Monday, December 06, 2004

Life in a Graveyard

It has literally been nearly twenty years since last I sat down to intentionally watch a broadcast television event. The occasion? Mitch Albom’s book-turned-movie, The Five People You Meet in Heaven. It may become for the pagans what It’s a Wonderful Life has been for Christians – a ritual holiday event.

Christians in general, and Catholics in particular, have been raging for years about the Hollywood elite and their stranglehold on the culture. Nearly 20 books have been written on the slanders propagated by Dan Brown’s The Da Vinci Code alone (and I must say, I contributed to that particular double-digit assault).
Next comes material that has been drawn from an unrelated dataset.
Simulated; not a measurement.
{"formula": "C15H10BrClO3S", "space_group": "P-1", "property": "orbital make-up of the electronic states", "method": {"name": "r²SCAN+rVV10, with Löwdin's projections of the states", "program": "our DFT code", "known_error": "In our tests on 61 crystals, our DFT code and VASP agreed within 0.05 eV on a centre and 1 point on a share nine times in ten, but another choice of orbitals often changes a share by 10 to 60% of itself, and typically moves a centre by 0.1 eV, or by 0.3 for an early metal's d and 0.7 for a metal's p."}, "notes": ["Our DFT code projects the states on free atoms' orbitals, made orthogonal by Löwdin's method, and our own script averages over energy, so counts and shares are approximate.", "A shell's centre is the mean energy of the middle 80% of its filled states, over all its element's atoms, and its marks are the means around their 10% and 90% points. Its count includes its share of the bonds, so a formally empty shell has one too.", "Energies are from the valence-band top, and states are counted down to −12 eV. A shell may have gaps between its marks, so its centre is a mean and needn't be a level. Weight in a distant band can pull a mark far out, and the centre too.", "The shares of the highest filled and the lowest empty state are means over any states that are degenerate with them. Those within 0.3 eV can differ, since a flatter band nearby can outweigh that state.", "The rest of the states lies in shells that aren't named, such as most elements' outer s, or in no orbital, as between the atoms.", "These states are calculated without spin–orbit coupling, which would split Br 4p.", "The remaining notes are on the crystal's structure and ground state.", "In a crystal of molecules, the gap in r²SCAN+rVV10 was typically 35 to 45% narrower than by G₀W₀ in our tests."], "caution": "Some of these results are doubtful; see the notes after them.", "structure": {"cell": {"a": 7.007, "b": 10.287, "c": 10.934, "alpha": 70.04, "beta": 88.68, "gamma": 70.66}, "sites": [["C", "2i", 0.1138, 0.384, 0.2936], ["C", "2i", 0.1168, 0.1606, 0.8685], ["C", "2i", 0.1552, 0.1277, 0.7553], ["C", "2i", 0.1772, 0.4251, 0.3898], ["C", "2i", 0.1763, 0.4226, 0.1686], ["C", "2i", 0.2037, 0.0474, -0.0151], ["C", "2i", 0.2768, 0.9862, 0.7629], ["C", "2i", 0.297, 0.9088, 0.333], ["C", "2i", 0.2981, 0.9226, 0.1947], ["C", "2i", 0.3069, 0.5059, 0.3608], ["C", "2i", 0.3066, 0.5032, 0.1399], ["C", "2i", 0.3271, 0.9055, -0.0063], ["C", "2i", 0.3655, 0.8729, 0.8799], ["C", "2i", 0.3723, 0.5434, 0.2364], ["C", "2i", 0.3874, 0.8269, 0.1314], ["H", "2i", 0.0272, 0.2703, 0.865], ["H", "2i", 0.0935, 0.2121, 0.6606], ["H", "2i", 0.1292, 0.3936, 0.487], ["H", "2i", 0.1269, 0.3892, 0.0947], ["H", "2i", 0.1479, 0.9108, 0.3662], ["H", "2i", 0.3243, 1.0025, 0.3446], ["H", "2i", 0.3576, 0.5374, 0.4357], ["H", "2i", 0.3561, 0.5333, 0.0429], ["H", "2i", 0.4132, 0.807, 0.3934], ["H", "2i", 0.4617, 0.7654, 0.8819], ["O", "2i", 0.1866, 0.0568, 0.1069], ["O", "2i", 0.339, 0.393, 0.8989], ["O", "2i", 0.3594, 0.3788, 0.6748], ["S", "2i", 0.4585, 0.3565, 0.7982], ["Br", "2i", 0.0588, 0.7292, 0.6655], ["Cl", "2i", 0.3228, 0.9517, 0.6178]], "relaxed_in": "r²SCAN+rVV10", "starting_structure": "a measured one from the Crystallography Open Database"}, "values": {"filled_shells": {"C 2p": {"electrons_per_atom": 2.7, "centre_eV": -4.9, "lower_mark_eV": -9.3, "upper_mark_eV": -1.1}, "H 1s": {"electrons_per_atom": 0.7, "centre_eV": -5.7, "lower_mark_eV": -9.7, "upper_mark_eV": -3.4}, "O 2p": {"electrons_per_atom": 4.6, "centre_eV": -4.09, "lower_mark_eV": -7.9, "upper_mark_eV": -2.0}, "S 3p": {"electrons_per_atom": 1.6, "centre_eV": -7.35, "lower_mark_eV": -10.3, "upper_mark_eV": -4.9}, "Br 4p": {"electrons_per_atom": 5.0, "centre_eV": -2.25, "lower_mark_eV": -5.4, "upper_mark_eV": -0.8}, "Cl 3p": {"electrons_per_atom": 5.1, "centre_eV": -3.2, "lower_mark_eV": -6.5, "upper_mark_eV": -1.4}}, "shares_within_0.3_eV_of_the_valence_band_top_percent": {"C 2p": 84, "Cl 3p": 7, "O 2p": 4, "Br 4p": 2, "H 1s": 2, "the rest": 1}, "shares_within_0.3_eV_of_the_conduction_band_bottom_percent": {"C 2p": 78, "O 2p": 5, "S 3p": 4, "H 1s": 3, "Br 4p": 2, "the rest": 8}, "shares_of_the_highest_filled_state_percent": {"C 2p": 85, "Cl 3p": 11, "H 1s": 2, "Br 4p": 1, "the rest": 1}, "shares_of_the_lowest_empty_state_percent": {"C 2p": 77, "O 2p": 5, "S 3p": 4, "H 1s": 3, "Br 4p": 2, "the rest": 9}}, "ground_state": {"method": "r²SCAN+rVV10", "program": "our DFT code", "energy_above_hull_meV_per_atom": 271, "magnetic_order": "none"}, "notes_on_the_results": {"notes": ["What a shell has below the lowest energy that is counted, as in the 2s bands of N, O and F, is left out, so its count can be short. That limit may run through a band here, so the marks and centres of S 3p may depend on it."]}, "run_times": {"this_property": ["Our DFT code, r²SCAN+rVV10 single point with density of states (62 atoms, 36 k-points, 324-point k-mesh for the density of states): 4.6 min on 16 vCPUs (Intel Xeon)."]}}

We complain, and rightly so, about "art" like Piss Christ and the dung-smeared "portrait" of the Blessed Virgin, we wail about the Kinsey movie, we defend the Passion of the Christ against scurrilous attacks, in short, we get so defensive that we see demons behind every door.

It is an unfortunate mind-set. Why?

When something good comes along, we should trumpet it to the heavens. Instead, tired from our defense of Christianity and culture, we tend to collapse into the nearest soft chair and exclaim quietly to ourselves, "Finally! Something nice!"

This is likewise unfortunate. We should spend as much time, more time, applauding the good than we do excoriating the bad. But it is a sign of original sin that we do the reverse.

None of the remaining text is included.